Almost four months after taking over as United Nations Secretary General, Ban Ki-moon (C) says he feels "indescribable pressure" but also satisfaction
Almost four months after taking over as United Nations Secretary General, Ban Ki-moon says he feels "indescribable pressure" but also satisfaction.
The former South Korean foreign minister, in an interview with Seoul's Yonhap news agency, was quoted as saying he has had to reduce his sleep to five hours a night.
"It's a very tough job. There's indescribable pressure on my shoulders," Ban told Yonhap during a trip to the Qatari capital Doha.
However he described his peace-making role as satisfying and cited his effots to secure the release of 15 British sailors and marines detained by Iran last month.
Following Tehran's decision to release them, Ban said, "I later had a telephone conversation with the Iranian president (Mahmoud Ahmadinejad) and he said the Iranian government put much of the UN secretary general's position into its decision."
Ban added: "I think my contribution to the world has grown much more than I expected."
In Doha Monday, Ban warned that developing nations will suffer serious damage if the Doha global trade talks do not succeed.
"Should this round of trade talks fail, serious damage will be done to those who can least afford it," he told delegates to a conference on development, democracy and free trade.
"The global trading regime needs to create opportunties for the poorest countries instead of leaving them at a disadvantage," he said.
In his interview with Yonhap, Ban praised South Korean President Roh Moo-Hyun for his push for a free-trade pact with the United States despite fierce opposition from some political allies as well as farmers and activists.

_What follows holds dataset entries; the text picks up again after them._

Simulation summary

trigonal LaIrCoO6 (P312), 2 GPa; HSE06 (remark: doubtful); theoretical E_g: 1.01 eV
monoclinic C4Br2F6Te (C2/c), 1.5 GPa; CAM-B3LYP+SOC; theoretical E_g: 6.23 eV
Zr3Ti3Sn2 (P-6m2); LDA; theoretical E_g: 0.00 eV
La2PtNi3 (R-3m), on the lattice of Ca2PtNi3; HSE06; theoretical E_g: 0.00 eV
tetragonal CaLaFe4Si4 (P4/mmm), in the CaLaFe4Ge4 lattice; PBEsol+DMFT; theoretical E_g: 0.00 eV
Nb4Mn4Ni4Al3Ga (P-43m); LDA; theoretical E_g: 0.00 eV
C18H14O2Se2 (P-1); PBEsol+D3(BJ); theoretical E_g: 0.69 eV
tetragonal Nb3Au2 (I4/mmm), -3% uniaxial deformation along [001]; AM05; theoretical E_g: 0.00 eV
monoclinic Zr6Al2PN (C2/m); HSEsol; theoretical E_g: 0.00 eV
trigonal Rb3ClBr2 (P-3m1); HSE06; theoretical E_g: 5.48 eV
triclinic C14H30Cl2N4O8 (P1), 1 GPa; rVV10; theoretical E_g: 4.39 eV
Mg2AlSbN4 (Pmn21); HSE06; theoretical E_g: 3.14 eV
cubic VF3 (Pm-3m); PBEsol+DMFT; theoretical E_g: 1.90 eV
C17Fe5PdO16 (P-1); optB86b-vdW+U; theoretical E_g: 1.77 eV
tetragonal CoNiGa2 (P4/mmm), ordered, space group P4/mmm, 33% unlike pairs; PBEsol; theoretical E_g: 0.00 eV
orthorhombic Ag2SiS2Se (Imm2); B1WC; theoretical E_g: 1.33 eV
monoclinic InGa3Al4As8 (C2); HSE06; theoretical E_g: 1.68 eV
monoclinic CdI3 (C2), +2.4% (100) biaxial strain; PBEsol; theoretical E_g: 1.91 eV
Hg2GeSiAs4 (Aem2); HSE06; theoretical E_g: 0.00 eV
monoclinic HfMoSe4 (Cm); HSE06+D3(BJ); theoretical E_g: 0.00 eV
wolframite-type NiMoO4 (P2/c), parallel spins; N12-SX; theoretical E_g: 2.23 eV [expt.: NiMoO4 (P2/c): band gap 1.7 eV (polycrystal, 295 K, optical reflectance edge)]
chalcopyrite CuAlS2, applied [100]–[001] shear of +2.25%; HSE06; theoretical E_g: 3.18 eV [expt.: unstrained CuAlS2 (chalcopyrite, I-42d): band gap 3.49 eV (direct)]
monoclinic AuInGeSe2S2 (C2), uniaxial ε_[100] = +1.6%, ε_⊥ = 0; GLLB-SC; theoretical E_g: 1.69 eV
rhombohedral SbGaSeTe2 (R3m), 2 GPa; vdW-DF-C09; theoretical E_g: 0.00 eV
cubic K2TeBr6 (Fm-3m), -2% uniaxial strain along [001]; GW (G₀W₀@r2SCAN); theoretical E_g: 3.40 eV [expt.: unstrained K2TeBr6 (P21/c): optical gap 2.17 eV (optical)]
rhombohedral Cd3MnTe4 (R3m), spins antiparallel between neighbouring (10-10) planes; HSE06; theoretical E_g: 1.82 eV
CaLaSe2 (P4/mmm), +1.5% biaxial strain in the (001) plane, other dimensions held; HSE06; theoretical E_g: 0.00 eV
1T-SnSe2; rev-vdW-DF2; theoretical E_g: 0.29 eV [expt.: band gap 1.2 eV (300 K, optical absorption)]
Cs2TiF2I4 (C2/m); LDA; theoretical E_g: 0.59 eV
orthorhombic MnSnPAs (I212121); r2SCAN (remark: not the ground state); theoretical E_g: 0.00 eV
tetragonal CuSiP2 (I-42d); HSE06; theoretical E_g: 0.00 eV
trigonal AuScSe2 (P3m1), in the AgScSe2 lattice; HSE06; theoretical E_g: 1.62 eV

According to HSE06 hybrid DFT, Ta_Zr in AgPtZrMg in F-43m (1 of 8 replaced) has a mean density of states in a window of roughly ±0.4 eV centred on E_F of 0.510 states/eV per atom.
According to r2SCAN meta-GGA, Sn_Ge in copper germanium telluride (Cu2GeTe3) in Cm (1 of 5 replaced) has a mean density of states in a window of roughly ±0.4 eV centred on E_F of 0.192 states/eV per atom.
At the r2SCAN+D3(BJ) level, In substituting for Pd (site 2 of 3) in Sr2CaPd4Sb3 in C222 (1 in 12) shows a mean density of states in a window of roughly ±0.4 eV centred on E_F of 0.381 states/eV per atom.
At the r2SCAN+D3(BJ)-ATM level, neutral V_Ag in AgPdSc2 in P4/mmm (cell size N_atoms = 32) shows a mean density of states in a window of roughly ±0.4 eV centred on E_F of 0.766 states/eV per atom.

[HSE06 hybrid DFT] RbAlO2 (I-42d), (110) facet, 15.8 Å film: calculated energy band gap = 4.39 eV
[PBE0@PBE] rocksalt AgCl, (001) facet, 16.3 Å film: calculated energy band gap = 3.24 eV [measured: bulk AgCl (rock-salt, Fm-3m): band gap 3.2 eV (300 K, indirect)]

[r2SCAN] monoclinic barium disilicate: net magnetic moment μ = 0.00 μ_B/atom
[r2SCAN] Ni3Rh4 (I4/mmm) (remark: the magnetic order is undecided): net magnetic moment μ = 0.85 μ_B/atom
[r2SCAN] BaSi4O9 (P-6c2): net magnetic moment μ = 0.00 μ_B/atom
[r2SCAN] Al2SiSe (I-42d): net magnetic moment μ = 0.00 μ_B/atom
Within PBE, C15 TaV<sub>2</sub> (+3.6% biaxial strain parallel to (001), zero out-of-plane strain) is found to have a mean nearest-neighbour distance of 2.704 Å, a shortest center-to-vertex distance in the Ta coordination polyhedron of 2.977 Å and a largest Ta–ligand distance in the first coordination shell of 3.163 Å.
InGa5P5As (P3m1) (+2% uniaxial strain along [0001], other dimensions held) was studied in PBE, where its mean nearest-neighbour distance equals 2.429 Å, its shortest center-to-vertex distance in the Ga coordination polyhedron equals 2.400 Å and its largest Ga–ligand distance in the first coordination shell equals 2.516 Å.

Computed values

## AgPd4Se8 (F-43m)
r²SCAN results
absorption of a small sphere in water (400 to 700 nm): 17 μm²/μm³
absorption of a small sphere in water (700 to 1350 nm): 4.3 μm²/μm³

## Ag2Ga6Al (P-6m2)
r²SCAN results
absorption of a small sphere in water (400 to 700 nm): 2.5 μm²/μm³
absorption of a small sphere in water (700 to 1350 nm): 0.67 μm²/μm³

## TiFe6Ge (P4/mmm)
r²SCAN results
absorption of a small sphere in water (400 to 700 nm): 13 μm²/μm³
absorption of a small sphere in water (700 to 1350 nm): 4.8 μm²/μm³

## CuAsTe (C2/m)
r²SCAN results
absorption of a small sphere in water (400 to 700 nm): 20 μm²/μm³
absorption of a small sphere in water (700 to 1350 nm): 4.6 μm²/μm³

## tetragonal Ag$_2$AlGaLa (#129)
r²SCAN results
absorption of a small sphere in water (400 to 700 nm): 27 μm²/μm³
absorption of a small sphere in water (700 to 1350 nm): 5.4 μm²/μm³

## tetragonal MgNbNi$_2$ (#123)
r²SCAN results
absorption of a small sphere in water (400 to 700 nm): 16 μm²/μm³
absorption of a small sphere in water (700 to 1350 nm): 4.4 μm²/μm³

## cubic AgRh$_4$Te$_8$ (#216)
r²SCAN+rVV10 results
absorption of a small sphere in water (400 to 700 nm): 17 μm²/μm³
absorption of a small sphere in water (700 to 1350 nm): 7.8 μm²/μm³

## MgPd5S (P4/mmm)
r²SCAN results
absorption of a small sphere in water (400 to 700 nm): 18 μm²/μm³
absorption of a small sphere in water (700 to 1350 nm): 2.8 μm²/μm³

* Ga3Zr5S (P63/mcm): r2SCAN heat of formation -0.94 eV atom⁻¹
* Y8P3Se4S (R-3m): r2SCAN heat of formation -2.08 eV atom⁻¹
* Ga4NiCoY2 (Amm2): r2SCAN heat of formation -0.60 eV atom⁻¹
* Ni2Sc5Ge (I4/mcm): r2SCAN heat of formation -0.52 eV atom⁻¹
* Sn2AuZr (P4/nmm): r2SCAN heat of formation -0.38 eV atom⁻¹
* C18H10F6 (P-1): r2SCAN+rVV10 heat of formation -0.34 eV atom⁻¹
* InZrF5 (C2/c): r2SCAN heat of formation -3.35 eV atom⁻¹
* Cu4Sr2SbAs3 (P-4m2): r2SCAN heat of formation -0.57 eV atom⁻¹
* PdCuY2O6 (P21/c): r2SCAN+U heat of formation -2.35 eV atom⁻¹
* Al5Fe6V (C2/m): r2SCAN heat of formation -0.18 eV atom⁻¹
* C10H17N3O6 (P-1): r2SCAN+rVV10 heat of formation -0.26 eV atom⁻¹
* MnSO4 (Pmn21): r2SCAN+U heat of formation -1.84 eV atom⁻¹; vs measured: MnSO4 (Cmcm): formation enthalpy = -254.6 kcal/mol (298 K, evaluated from literature data)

1. tetragonal LaTeI (P4/nmm): MS1 V/N 35.0 Å3/atom
2. rhombohedral KScC2O6 (R-3): GGA-PBEsol (remark: without LO-TO splitting) ω_max(Γ) 1410 1/cm
3. trigonal Bi2STeCl2 (P3m1): MGGAC computed direct band gap 1.726 eV
4. rhombohedral KNa2Au3SbP (R3m), biaxially strained by -1.6% in the (0001) plane: r²SCAN ε_⊥ (normal to the (0001) plane) 1.388 %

Computed values

According to r2SCAN+D3(BJ), a P dopant on a S site (PS) (site 1 of 5) in Cs₂Ba₃Cu₂Sb₂S₁₀ (space group P1̄) (substituted fraction x = 1/20) has a total spin moment ms of the cell of 1 μ_B and a maximum site-projected spin moment of 0.222 μ_B.
According to PET-MAD-S 1.6 (machine-learned potential), a MoPd₅(010) slab (space group Cmmm) (t_film = 17.4 Å) has a surface energy per unit area of 1.48 J m-2.
At the HSE06 level, a Ge dopant on an In site (GeIn) in rocksalt indium monoarsenide (substituted fraction x = 1/16) (remark: doubtful) shows an energy of substitution of 0.53 eV.
According to r2SCAN, a Hg dopant on a Ga site (HgGa) in TiCoPdGa (space group F4̄3m) (substituted fraction x = 1/8) (remark: doubtful: it includes the strain energy of another functional's geometry) has an energy of substitution of 1.44 eV.
At the PET-OMat-S (machine-learned potential) level, Ti₂NbC₂N (space group I4mm) shows a C44 of 141.9 GPa, a Poisson's ratio (Voigt–Reuss–Hill average) of 0.242, a longitudinal sound velocity vl (polycrystalline) of 9.029 km/s, a vt (polycrystal) of 5.267 km/s and a θD^el of 794.5 K.
At the PBEsol level, a Cd dopant on a Cu site (CdCu) (site 1 of 2) in Ti₈MnCu₃ (space group P4/mmm) (substituted fraction x = 1/12) shows an energy of substitution of 0.54 eV.
According to vdW-DF3-opt2, a neutral vacancy on the Os sublattice (VOs) in CsCl-type osmium monosilicide (Si-rich limit, 32-atom supercell) has a defect formation enthalpy ΔHf of 1.13 eV.
At the PBEsol level, a neutral vacancy on the O sublattice (VO) (5-fold site) in Na₄UO₅ (space group I4/m) (supercell of 40 atoms) shows a total spin moment ms of the cell of 2 μ_B.
According to rSCAN, orthorhombic beryllium silicon nitride (space group Pna2₁) has a calculated largest energy gap near the Fermi level of 5.813 eV and a calculated HOMO-LUMO gap of 5.813 eV.
According to r2SCAN, Ba2Au2Sn (space group C2/m) has a unit-cell edge length a of 8.136 angstrom, a b-axis lattice constant of 9.611 angstrom, a unit-cell edge length c of 4.854 angstrom, a ρ of 8.582 g/cm³, an avg. NN distance rNN of 3.111 angstrom and an average distance d_avg from Ba to the 15 nearest atoms of 3.745 angstrom.
According to r2SCAN, the (110) surface of Mg3ZrPt2 (space group Pmc21) (3.7 Å film) has a calculated electronic band gap of 0.00 eV.
At the r2SCAN+SOC level, Y substituting for Sr (17-fold site) in Sr3Mg3In8 (space group Immm) (16.7% Y) shows an electronic density of states near the Fermi level (within about 0.4 eV) of 0.343 states/eV per atom.
At the PBEsol level, La2CoSi (space group R3m) shows a C44 of 3.46 GPa.
According to HSE06, TiNbAl3Pt3 (space group Pmm2) has a bulk modulus B0 of 174 GPa.
According to HSE06, a neutral Hg self-interstitial (Hgᵢ) in CdHg₄Zn₃Te₈ (space group Cmm2) (supercell of 32 atoms) has a calculated HOMO-LUMO gap of 0.000 eV.
At the HSE06 level, a Si dopant on a P site (SiP) in Ga₄NPAs₂ (space group Pmm2) (substituted fraction x = 1/4) shows an electronic density of states near the Fermi level (within about 0.4 eV) of 0.122 states/eV per atom.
crystal  space group  case  theory  calculated largest energy gap near the Fermi level [eV]  calculated highest occupied to lowest unoccupied eigenvalue gap [eV]
tetragonal scheelite BiVO4  I41/a  -  r2SCAN  2.320  2.320
PbTiO3  Pm  Ga on the Pb site, 1 out of 6  PBE  1.134  0.548
ordered Hf0.25Zr0.75O2  Pmm2  -  RPBE  4.178  4.178
Ga4Se3S  P3m1  Te substituting for Se (site 2 of 3), 1 in 12  HSE06@PBE  1.604  1.604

Computed values

MgSn2F6 (P21/c), (001) surface, Sn-terminated, with F beneath, from the bulk band edges
functional: HSE06
ionization potential: 7.1 eV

Simulation summary

## MgPb4S5 (magnesium lead sulfide) (space group R-3m)
vdW-DF-cx results
calculated VBM–CBM gap: 0.38 eV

When the surface reaction MoO2I_ads → MoO2_ads + I_ads on single-crystal Mo(110) is calculated with rev-vdW-DF2, the stretched Mo-I bond length in the TS geometry (bond breaking) is 4.12 angstrom, the magnitude of the imaginary vibrational wavenumber at the saddle point, slab kept rigid is 39 cm^-1, the Bader charge on the adsorbate in the transition state (net) is -2.15 e and the ZPE correction to E_a,fwd is 0.00 eV.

The pact was agreed early this month after 10 months of tough negotiations.
But Ban took his homeland, the world's 11th-largest economy, to task over the size of its overseas aid contributions.
Seoul contributed 745 million dollars in aid to developing countries in 2005, up 75 percent from the previous year, and plans to increase this to 960 million by 2008.
South Korea's spending of 0.08 percent of its gross domestic product on overseas aid last year compares to the average of 0.36 percent by other members of the Organisation for Economic Cooperation and Development.
It plans to raise its spending to 0.35 percent by 2030 but Ban said that goal was still inadequate given the size of its economy.